Whether someone is a family or household member is determined by examining whether the parties:
- Are married or were married previously
- Have a common child, regardless of whether previously married
- Have been or are in an intimate relationship with one another
- Are related by “consanguinity or affinity” – meaning that the individuals are descended from the same ancestor
None of the above methods require that the individuals in question live together currently or in the past. According to New York law, if a convicted individual committed the crime in question against someone meeting these definitions, the court is to inform the Division of Criminal Justice Services which is to work with the FBI to limit the person’s ability to purchase weapons. The convicted person is also required to surrender any weapons on record.

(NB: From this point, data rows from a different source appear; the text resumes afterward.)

Relaxed surfaces of GeS2 (I41/a)

Miller indices refer to the conventional cell with roughly a = 14.0 Å, c = 11.5 Å. A slab's termination, or an adsorbate's site, needn't be the most stable one. Unless it was free, the lattice is the bulk crystal's, which may come from another functional.

A (110) slab (16 Ge and 32 S atoms), relaxed in r2SCAN:
48
Lattice="11.2091 0 0 -5.6045 9.8342 0 0 0 32.1015" pbc="T T F"
S 8.075 5.233 6.776
S -0.27 7.707 7.339
Ge -1.773 6.308 8.172
S 8.048 1.589 8.546
Ge 8.114 3.816 8.521
S 4.423 1.065 9.249
Ge -0.743 8.724 9.303
S -1.156 4.511 9.357
S 6.207 4.189 9.631
S -2.688 7.731 9.656
Ge 6.323 1.997 9.916
S 1.035 8.066 10.47
S 6.86 1.593 12.04
S 3.24 2.787 12.186
Ge 0.413 8.115 12.61
S -1.515 9.183 12.891
Ge 4.836 1.443 12.961
S 0.203 6.041 13.437
S 2.094 8.779 13.918
Ge 3.315 3.567 14.286
S 3.866 5.722 14.311
Ge 1.904 6.698 14.712
S 4.977 2.283 15.029
S 1.337 3.184 15.232
S 1.337 6.65 16.87
S 4.977 7.551 17.072
Ge 1.904 3.136 17.39
S 3.866 4.112 17.79
Ge 3.315 6.267 17.815
S 2.094 1.055 18.184
S 0.203 3.794 18.665
Ge 4.836 8.391 19.14
S 9.694 0.652 19.211
Ge 0.413 1.72 19.492
S 3.24 7.047 19.915
S -4.349 8.241 20.062
S 1.035 1.768 21.632
Ge 6.323 7.837 22.186
S 8.521 2.103 22.446
S 6.207 5.645 22.471
S -1.156 5.323 22.744
Ge 10.466 1.11 22.799
S 4.423 8.769 22.852
Ge -3.095 6.019 23.58
S -3.162 8.245 23.555
Ge -1.773 3.526 23.929
S -0.27 2.127 24.762
S 8.075 4.601 25.325

A (101) slab (16 Ge and 32 S atoms), relaxed in r2SCAN with the first 23 atoms held:
48
Lattice="11.3191 0 0 -2.775 10.9736 0 0 0 30.8857" pbc="T T F"
S 7.538 9.522 12.035
Ge 10.009 0.706 12.504
S 8.102 1.078 13.619
S 0.113 1.338 14.093
Ge 9.526 1.711 15.208
S 9.222 3.868 15.677
S 6.162 1.78 16.589
S 3.825 9.212 16.767
S 9.595 0.421 17.017
S 6.211 5.404 16.963
S 2.67 5.813 17.208
Ge 7.429 0.19 17.488
Ge 9.876 3.962 17.8
Ge 6.469 3.462 18.019
S -0.832 6.083 18.179
S 0.503 2.986 18.26
Ge 4.521 5.607 18.42
Ge 1.114 5.107 18.64
Ge 3.562 8.878 18.951
S 8.321 3.255 19.231
S 1.395 8.648 19.422
S 4.78 3.665 19.476
S 4.39 10.83 19.673
S 3.872 6.887 7.271
S 3.955 4.953 7.94
S 1.184 2.511 8.072
S 0.489 6.081 8.081
S 0.831 9.648 8.471
S 8.589 9.907 8.537
Ge 1.887 4.519 8.778
S 5.026 10.009 9.141
Ge 4.489 7.832 9.213
Ge 1.012 7.69 9.522
Ge -0.927 9.845 9.849
S 6.464 7.047 9.867
Ge 6.972 9.231 9.911
Ge 0.862 2.19 10.256
S 9.996 1.955 10.659
S 2.883 7.356 10.698
S 1.727 4.117 10.975
S -0.635 7.975 11.014
S 2.089 0.606 11.215
S 4.834 7.29 19.844
S 1.779 5.198 20.759
Ge 1.428 7.354 21.231
S -0.5 7.685 22.273
S 2.77 8.004 22.861
Ge 0.816 8.441 23.958

A (001) slab (16 Ge and 32 S atoms), relaxed in r2SCAN with the first 18 atoms held:
48
Lattice="13.9076 0 0 0 13.9076 0 0 0 25.9458" pbc="T T F"
S 0.727 1.764 10.834
S 13.181 12.144 10.834
Ge 2.24 0.248 11.451
Ge 11.668 13.66 11.451
S 4.289 1.125 11.671
S 9.619 12.782 11.671
S 12.782 4.289 12.555
S 1.125 9.619 12.555
Ge 13.66 2.24 12.774
Ge 0.248 11.668 12.774
S 12.144 0.727 13.391
S 1.764 13.181 13.391
S 1.764 6.227 13.636
S 12.144 7.68 13.636
Ge 0.248 4.714 14.253
Ge 13.66 9.193 14.253
S 1.125 2.665 14.473
S 12.782 11.243 14.473
S 8.11 2.732 7.015
S 5.798 11.175 7.015
Ge 7.39 4.876 7.323
Ge 6.518 9.032 7.323
S 5.199 0.774 8.033
S 8.708 13.134 8.033
Ge 6.719 2.281 8.674
Ge 7.189 11.627 8.674
S 5.88 4.32 8.92
S 8.027 9.588 8.92
S 11.242 1.106 9.736
S 2.665 12.801 9.736
Ge 9.189 0.229 9.958
Ge 4.719 13.679 9.958
S 7.699 1.756 10.6
S 6.209 12.152 10.6
S 9.541 5.859 14.897
S 4.367 8.048 14.897
Ge 11.558 6.611 15.494
Ge 2.349 7.296 15.494
S 13.111 5.164 16.164
S 0.796 8.744 16.164
S 6.4 5.188 16.491
S 7.507 8.719 16.491
Ge 4.986 6.957 16.745
Ge 8.922 6.951 16.745
S 2.952 6.209 17.344
S 10.956 7.699 17.344
S 7.771 5.482 17.991
S 6.136 8.426 17.991
Relaxed structures: La2TiGaO6

In La2TiGaO6 at 5 GPa, every Ga atom was replaced by Fe or Bi. Each began in the structure of La2TiGaO6, and the atoms and the lattice relaxed at 5 GPa within its symmetry.

La2TiFeO6 (P4/mmm), at 5 GPa, spin-polarized, relaxed in PBEsol:
{"group": "P4/mmm", "cell": {"a": 3.84, "c": 7.546}, "sites": [["Fe", "1a", 0, 0, 0], ["La", "2h", 0.5, 0.5, 0.2335], ["O", "2e", 0, 0.5, 0.5], ["O", "2f", 0, 0.5, 0], ["O", "2g", 0, 0, 0.2478], ["Ti", "1b", 0, 0, 0.5]]}

La2TiBiO6 (P4/mmm), at 5 GPa, relaxed in PBEsol:
{"group": "P4/mmm", "cell": {"a": 4.155, "c": 8.13}, "sites": [["Bi", "1a", 0, 0, 0], ["La", "2h", 0.5, 0.5, 0.2829], ["O", "2e", 0, 0.5, 0.5], ["O", "2f", 0, 0.5, 0], ["O", "2g", 0, 0, 0.2731], ["Ti", "1b", 0, 0, 0.5]]}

“The law includes shotguns and rifles in its definition of firearms that must be surrendered by a person convicted of one of these crimes, which are weapons that are normally not listed on any firearm database or registry,” said Peter Pullano, Rochester criminal defense attorney with the law firm of Tully Rinckey, PLLC. With the law requiring convicted individuals to surrender all weapons covered under the law, the failure of an individual to relinquish all of their weapons could result in even greater penalties.
The list of crimes that can result in this type of penalty is long and covers many types of offenses that can be viewed as threatening to members of one’s family or household. If you were convicted of one of these crimes, consulting an experienced attorney will help you make sure you do not run afoul of the law and expose yourself to additional criminal penalties for failure to turn over firearms as required. Remember, ignorance of the law is never a defense to prosecution – even if the law and its changes are new.